According to a task group led by the U.S. Department of Energy (DOE), around 70% of homes in the country were built before 1990—before stricter building codes were enacted. As a result of aged materials and outdated codes, 30% of a home’s heating energy is lost through windows, the task group says. During the summer, about 76% of the sunlight that falls on standard double-pane windows becomes heat. DOE hopes to address these issues through a Contractor Training Grant Program and the Home Energy Rebates Act, which will issue $8.8 billion to state energy offices to retrofit and electrify homes. In the process, DOE will distribute $150 million in grants to states to reduce the cost of training, testing and certifying residential energy efficiency and electrification contractors. The funds will be made available courtesy of an Inflation Reduction Act (IRA) Section 50123, State-Based Home Energy Efficiency Contractor Training Grant Program.
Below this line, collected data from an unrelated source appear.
Estimated by a model fitted to DFT

When Cl on C's site next to N on C's site in 4H-SiC (space group P63mc) is calculated with estimated HSE, the E<sub>bind</sub> (Cl<sub>C</sub><sup>-1</sup> + N<sub>C</sub><sup>+1</sup> + e⁻ → (Cl<sub>C</sub>–N<sub>C</sub>)<sup>-1</sup>, energy cost of separating the pair) is 0.82 eV.
When the Zn–vacancy complex (Zn<sub>La</sub>–Vac<sub>O</sub>) in rhombohedral LAO (space group #167) is calculated with surrogate HSE, the E<sub>bind</sub> (Zn<sub>La</sub><sup>0</sup> + Vac<sub>O</sub><sup>+2</sup> → (Zn<sub>La</sub>–Vac<sub>O</sub>)<sup>+2</sup>, energy cost of separating the pair) is 0.73 eV.
We ran ML-predicted HSE on the Sc–N complex (Sc<sub>Hf</sub>–N<sub>i</sub>) in monoclinic hafnia (space group #14) and found that its E<sub>bind</sub> (Sc<sub>Hf</sub><sup>-1</sup> + N<sub>i</sub><sup>+3</sup> → (Sc<sub>Hf</sub>–N<sub>i</sub>)<sup>+2</sup>, energy cost of separating the pair) is 1.4 eV.
When Zr migration by the interstitial mechanism in AlAs (space group F-43m) (zinc-blende, charge +1) is calculated with ML-predicted r²SCAN, the migration barrier is 2.17 eV.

To the reader: each result here is what a machine-learned model estimates the named functional would give, not a calculation or measurement. Some random noise has been added.

We report the surrogate HSE06 pair dissociation energy (energy needed to split the neutral pair into isolated neutral defects) for an interstitial Pd atom directly beside a monovacancy in germanium as about 3.17 eV.
The entry for a single Si vacancy paired with the Cu-on-Ge substitution at nearest-neighbour distance in SiGe, ordered as zinc blende (the real alloy is random) records the surrogate HSE06 pairing energy (isolated neutral defects minus neutral pair, positive if bound) as about 1.27 eV.
The pair binding energy (energy of the isolated neutral defects minus that of the neutral pair) that surrogate HSE06 assigns to an interstitial C atom as a nearest neighbour of substitutional Nb on the Ge site in SiGe (F-43m) is 2.75 eV.
The binding energy of the added interstitial for the defect in Ge (Fd-3m) made by adding the Na interstitial to a vacancy with two Be on neighbouring lattice sites (remark: all defects neutral), according to surrogate HSE06, is 2.6 eV.
Note on Re on the Si sublattice immediately neighbouring Pt occupying one Si site in silicon: neutral-state binding energy with surrogate HSE06 is 0.48 eV.
Note that the surrogate HSE06 capture energy (drop in energy on adding one neutral interstitial to the neutral cluster) for the C interstitial attached to the vacancy-centred Bi3V cluster in silicon is 1.8 eV.
In this work, the total binding energy (fully separated minus clustered, neutral charge states throughout) for a complex of one vacancy and three In on adjoining lattice sites in silicon at the surrogate HSE06 level is 5.2 eV.
The surrogate HSE06 prediction for the complex binding energy (sum of the two neutral formation energies minus that of the neutral pair) of one H atom in an interstitial position adjacent to Sc at an interstitial site in Si is 1.6 eV.
For reference, the surrogate HSE06 trapping energy (energy released when the neutral cluster binds one more neutral interstitial) for an extra Mn atom between lattice sites added to a vacancy whose nearest neighbours include two Se in germanium is 2.3 eV.
For the nearest-neighbour pair of an interstitial Ni atom and a single Br atom replacing Si in silicon, the pairing energy (isolated neutral defects minus neutral pair, positive if bound) at the surrogate HSE06 level of theory is 1.1 eV.
The attachment energy (one extra neutral interstitial joining a neutral cluster, positive if bound) for the MgV complex in silicon with interstitial Ti attached, according to surrogate HSE06, is 2.5 eV.
Modelling one B atom in an interstitial position attached to a vacancy decorated with one P on adjacent substitutional sites in germanium with surrogate HSE06, one finds that the interstitial detachment energy (cost of moving the added interstitial far from the cluster, all species neutral) is 5.2 eV.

The program allots up to $200 million for the training process, including $150 million in grants and up to $40 million that will be distributed through a competitive process.

U.S. Secretary of Energy Jennifer M. Granholm says the program will provide states with funds to develop and implement workforce training programs for residential efficiency and electrification projects to help Americans save money on their energy bills. She adds that the funding aims to attract and educate new workers in the energy efficiency industry, train and empower existing workers, strengthen the U.S.’ clean energy workforce and help tackle the climate crisis.

According to the program’s administrative and legal requirement documents, states that choose to participate can pursue various general activities and goals, including:

  • Equipping contractors with the hard and soft skills necessary to electrify homes and make them more energy-efficient;
  • Preparing workers and businesses to deliver the energy efficiency and electrification measures funded through the IRA-funded HOMES and HEAR programs;
  • Developing programs to upskill incumbent workers and support professional growth;
  • Providing resources to develop and support relevant pre-apprenticeship and registered apprenticeship training programs; and
  • Establishing or strengthening career awareness programs to increase interest in relevant energy workforce careers, among other goals.
  • The push to curb energy loss in residential homes is a priority for door and window companies, which have developed various new products, including low-E coatings and photovoltaic windows, to mitigate the losses. However, the goal of improving energy efficiency in homes remains a tall task.

    Contractor Training Grant Application Timeline

    The initial application deadline to participate in the Contractor Training Grant Program ends Sept. 30, 2023. The negotiation process will run from Oct. 1, 2023, to Oct. 31, 2023, followed by the awards announcement, which runs from Nov. 1, 2023, to Feb. 1, 2024. The first set of funds will be distributed upon the execution of the assistant agreement and will be 50% of the total award.